On the day of the murder, the mother of the other family noticed that the bathroom door was locked and the light was on, even though there was no movement or noise inside the room.

After a few hours, the mother encountered Arjun leaving the home with her two granddaughters and asked, in broken English, who was in the bathroom and where Ashdeep was, Tirino said.

Arjun said Ashdeep was washing her hair and quickly left the home, but the housemate remained suspicious, Tirino said. Arjun and Singh had never asked her to babysit their children before and she barely knew them after living together for just 13 days.

She called Singh, Ashdeep’s father, at his job at a Crown Fried Chicken in Brooklyn. Singh panicked and “pleaded with” his housemate to open the door by any means necessary. So she called an acquaintance who came over and kicked in the door.

“That’s when they found her lying in the tub, not breathing, her lips are blue … motionless,” Tirino said, “She was in rigor mortis.”

FDNY and EMS arrived at the scene in minutes, but could do nothing for Ashdeep who had died hours earlier. Instead, they treated Singh, who fainted when he discovered that his daughter was dead.

Tirino said that Singh implicated Arjun immediately after he came to. Witnesses allegedly heard him say, “She did it. My wife killed my daughter. She threatened to kill her before.”

Investigators also found hair allegedly belonging to Arjun on Ashdeep’s body, including a strand wrapped around her rigid thumb.

The NYPD used cell phone positioning data to locate Arjun at her ex-husband Raymond Narayan’s home in South Ozone Park within a couple hours.
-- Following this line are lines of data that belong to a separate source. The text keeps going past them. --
monoclinic Cd2P3I (space group C2/c), (001) slab, 14.7 Å film / PBEsol (remark: doubtful: a missing or small moment may come from starting with too little spin, or none) / work function: 4.94 eV
FeB-type HfSi (space group Pnma), (100) surface, 3.4 Å film / r2SCAN / work function: 3.10 eV
monoclinic NiCoGeSi (space group P21), (001) slab, 4.5 Å film / PBEsol / work function: 4.68 eV
WVS2Se2, Fe_W defect in a sheet, 25% Fe / vdW-DF2 (remark: doubtful) / work function: 5.80 eV
WMo3 (space group Cmme), (110) surface, 6.5 Å film / PBE / work function: 4.19 eV
PdNiSi2 (space group P21/m), (001) surface, 11.7 Å film / PBE / work function: 4.63 eV
intermetallic CoPt, film, in (11-20) orientation,, about 8 Å thick ({110} on the underlying cubic axes), with Ir for the outermost Co / PBE / work function: 5.14 eV
Ti2CoCu (space group P21/m), (010) surface, 6.0 Å film / r2SCAN / work function: 3.45 eV
cubic intermetallic FeCo (space group Pm-3m), (110) slab, 9.9 Å film / PBEsol / work function: 4.99 eV
TiNiGe (space group Pnma), (100) surface, 12.4 Å film / PW91 / work function: 2.98 eV
molybdenum selenide (MoSe2), V_Mo⁰ defect in a sheet, under -1% of biaxial strain in its plane, 36-atom cell / vdW-DF2 / work function: 5.18 eV
orthorhombic calcium zinc oxide (CaZn3O4) (space group Amm2), (010) slab, 3.9 Å film / r2SCAN / work function: 5.70 eV
monoclinic intermetallic MgPb (space group C2/m), (100) slab, 16.4 Å film / vdW-DF2 / work function: 3.50 eV
orthorhombic ordered TiGe0.5Si1.5 (space group C2221), (110) slab, 6.0 Å film / PBEsol / work function: 4.72 eV
Zn, (0001) film, about 7 Å thick, with Ga for the outermost Zn / PBEsol / work function: 3.78 eV
monoclinic SnHf3Se2S6 (space group C2/m), nanosheet, 2 layers / PBE+D3(BJ) / work function: 6.20 eV
monoclinic sodium zinc germanide (Na6ZnGe2) (space group C2/m), (010) slab, 10.4 Å film / PBEsol (remark: doubtful) / work function: 3.15 eV
trigonal NbSSe (space group P-3m1), nanosheet, 3 layers / PBE+D3(BJ) (remark: doubtful) / work function: 5.87 eV
rhombohedral gallium nitride (GaN) (space group R-3m), (11-20) slab, 7.9 Å film / PBE+D3(BJ) / work function: 4.47 eV [measured: GaN (P63mc): work function = 4.1 eV]
cubic PbBaSO6 (space group F-43m), (110) slab, 5.9 Å film / optB86b-vdW (remark: doubtful: the cells may differ in a second way, such as a distortion that only some of them made, so their differences needn't come from the stated change) / work function: 4.17 eV
orthorhombic PtIrGeSi (space group Pmn21), (100) slab, 5.4 Å film / r2SCAN / work function: 4.86 eV
tetragonal intermetallic CoPt3Ni2 (space group P4/mmm), (110) slab, 3.8 Å film / PBEsol / work function: 5.48 eV
orthorhombic tantalum vanadium carbide (Ta2VC3) (space group Immm), (010) slab, 6.5 Å film / PBE / work function: 3.44 eV
tetragonal yttrium ruthenium phosphide (YRu2P2) (space group I4/mmm), (100) slab, 10.0 Å film / PBE / work function: 4.16 eV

Computed values

W₃Ag [P2/m] by LDA -> electronic density of states near the Fermi level (within about 0.2 eV) 0.727 states/eV per atom
tausonite (SrTiO₃) by RPBE (remark: doubtful) -> direction-averaged hole mass mh (harmonic mean) 1.181 m_0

We ran r2SCAN50+SOC on CsTlCdTiO4 [I-4] and found that its median photon energy of the optical transitions is 10.89 eV.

DFT results

tantalum molybdenum nitride TaMoN2 (P-3m1)
functional: PBEsol
unit-cell parameter a: 2.863 Å
lattice constant c: 5.734 Å
density ρ: 12.44 g/cm³
average distance from each atom to its closest neighbor: 2.183 Å
smallest interatomic separation: 2.179 Å

BiInI2Br4 (P1), freestanding sheet, thickness of 2 layers
functional: rVV10
average distance from each atom to its closest neighbor: 2.833 Å
distance between the outermost atomic planes: 10.21 Å
average interlayer distance d: 6.532 Å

DFT results

Tl2SnCl2F4 [C2/m], 119Sn Mössbauer spectrum
functional: r2SCAN+rVV10
isomer shift at Sn nuclei (CaSnO3 or SnO2 standard): 0.06 mm/s
Sn quadrupole splitting: -0.52 mm/s
EFG Vzz (Sn): 5.82 ×10²¹ V/m²
asymmetry parameter η of the Sn EFG tensor: 0.65

NiMnSnSe3 [P21/m], 119Sn Mössbauer spectrum
functional: r2SCAN+rVV10
isomer shift at Sn nuclei (CaSnO3 or SnO2 standard): 2.95 mm/s
Sn quadrupole splitting: 1.54 mm/s
EFG Vzz (Sn): -18.6 ×10²¹ V/m²
asymmetry parameter η of the Sn EFG tensor: 0.02

Ba2In2Sn [C2/m], tin-119 Mössbauer spectra
functional: r2SCAN
isomer shift at Sn nuclei (CaSnO3 or SnO2 standard): 1.94 mm/s
Sn quadrupole splitting: 0.78 mm/s
EFG Vzz (Sn): -9.31 ×10²¹ V/m²
asymmetry parameter η of the Sn EFG tensor: 0.21

C8H4O4Sn [C2], tin-119 Mössbauer spectra
functional: r2SCAN+rVV10
isomer shift at Sn nuclei (CaSnO3 or SnO2 standard): 3.44 mm/s
Sn quadrupole splitting: 1.77 mm/s
EFG Vzz (Sn): -20.8 ×10²¹ V/m²
asymmetry parameter η of the Sn EFG tensor: 0.39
## Mn3Ga (P63/mmc)
WC results
remark: not the ground state; doubtful: the cells may be in different spin or electronic states, so their differences needn't come from the stated change
net magnetic moment: 0.80 μB per atom
observed: Mn3Ga (D022, I4/mmm): saturation moment per atom = 0.26 μB

## tetragonal Ti3Ni5 (P4/mmm), (110) surface plane, film 4.3 angstroms in thickness
GGA-PBEsol results
surface energy: 2.02 J/m²

## Sc3ZnAl2 (P4/mmm), (110) surface, 9.3 Å film
r²SCAN results
mean distance to the nearest neighbour: 2.874 Å
distance between the film's outermost nuclei: 7.454 Å
shortest distance between two atoms: 2.823 Å

## rhombohedral Ti2TaMo2 (R-3m), (0001) surface plane, film 9.2 angstroms in thickness
HSE results
remark: doubtful: it includes the strain energy of another functional's geometry
surface energy: 2.60 J/m²

## tetragonal K2UO4 (I4/mmm), (001) surface plane, film 19.8 angstroms in thickness
r²SCAN+D3(BJ)-ATM results
ionization potential: 4.18 eV

## Nb2CoNi3 (P63/mmc), Ru substituting for Co, 1 in 6
r²SCAN results
substitution energy: -0.12 eV

## orthorhombic ordered In0.25Al0.75As (I2_12_12_1)
DD-PBE0 results
theoretical widest gap near the Fermi level: 1.939 eV
theoretical gap between filled and empty levels: 1.939 eV

## monoclinic Ba2Ca3Ag2 (C2/m)
GGA-PBEsol results
volume: 36.2 Å³ per atom

## Y5Pd4Ga (P4/mmm), neutral Ga vacancy, 40-atom cell
r²SCAN+rVV10 results
density of states within about 0.4 eV of the Fermi level: 0.587 states/eV per atom

## monoclinic ScSeS (C2/m), (001) surface plane, film 10.1 angstroms in thickness
HSE results
electron affinity: 3.78 eV

## hexagonal ordered Ba0.5Sr0.5 (P6_3/mmc), La incorporated on the Ba sublattice (LaBa), 1 of 18 replaced
HSE results
substitution energy: 0.61 eV

## GaN (P42/mnm)
AM05 results
theoretical widest gap near the Fermi level: 2.008 eV
theoretical gap between filled and empty levels: 2.008 eV
observed: GaN (wurtzite, P63mc): band gap = 3.4 eV (at Γ)

## In2GaP2As (Cm), (010) surface, 6.1 Å film
r²SCAN results
electron affinity: 4.55 eV

## low cristobalite (SiO2), Zn incorporated on the Si sublattice (ZnSi), 1 of 8 replaced
SCAN0 results
theoretical widest gap near the Fermi level: 3.863 eV
theoretical gap between filled and empty levels: 1.468 eV
net spin moment of the cell: 2 μB
largest spin moment on one atom: 0.466 μB
observed: undoped SiO2 (phase not stated): band gap = 9.0 eV (indirect)

## Ag2HgGeSSe3 (Cm)
PET-MAD-S 1.6+D3(BJ) (machine-learned potential) results
remark: without LO-TO splitting
highest zone-center phonon frequency: 350 cm⁻¹

## Au2Cu (I4/mmm), (001) surface, 21.9 Å film
AM05 results
density of states within about 0.2 eV of the Fermi level: 0.259 states/eV per atom

## trigonal CuZnTe2 (P3m1), (11-20) surface plane, film 4.1 angstroms in thickness
r²SCAN results
theoretical band gap: 0.00 eV

## monoclinic Mg5Pt2 (C2/c), (001) surface plane, film 3.7 angstroms in thickness
HISS results
theoretical band gap: 0.00 eV

## Cu4In4Te3SeS4 (P1)
vdW-DF2 results
formation energy: -0.43 eV per atom

## monoclinic TaTi2Si3 (P2/m)
PET-OMAD-S (machine-learned potential) results
formation energy: -0.51 eV per atom

## B2 RuAl (Pm-3m), W substituting for Al, 1 in 16
HSE results
density of states within about 0.4 eV of the Fermi level: 0.518 states/eV per atom

## orthorhombic MgAg2GeS4 (Pmn2_1)
r²SCAN0 results
theoretical widest gap near the Fermi level: 3.260 eV
theoretical gap between filled and empty levels: 3.260 eV

## tetragonal Cs2AgBiI5Br (I4mm)
GGA-PBEsol results
formation energy: -1.07 eV per atom

## tetragonal La2Pd4P3 (I-4m2), (100) surface plane, film 6.2 angstroms in thickness
mBEEF results
remark: doubtful: it includes the strain energy of another functional's geometry
surface energy: 1.23 J/m²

After a stand-off, Narayan let officers enter the home, where they arrested Arjun.

Defense attorney Todd Greenberg contended that the circumstantial evidence in the case was not what it seemed. He urged the jury and three juror alternates to see past the heartbreaking nature of the crime and the emotional testimony to come — including from Singh.

“When you look at the evidence in this case and you evaluate it, you will not be firmly convinced of the guilt of Ms. Shamdai Arjun for this tragic, tragic death,” Greenberg said. “There’s much more to this case and I’m going to ask you to look at the circumstances.”

For one thing, Greenberg said, there were no eyewitnesses to the brutal murder. Arjun’s departure from the home was not some hasty getaway, he added, but a pre-planned trip to Narayan’s house.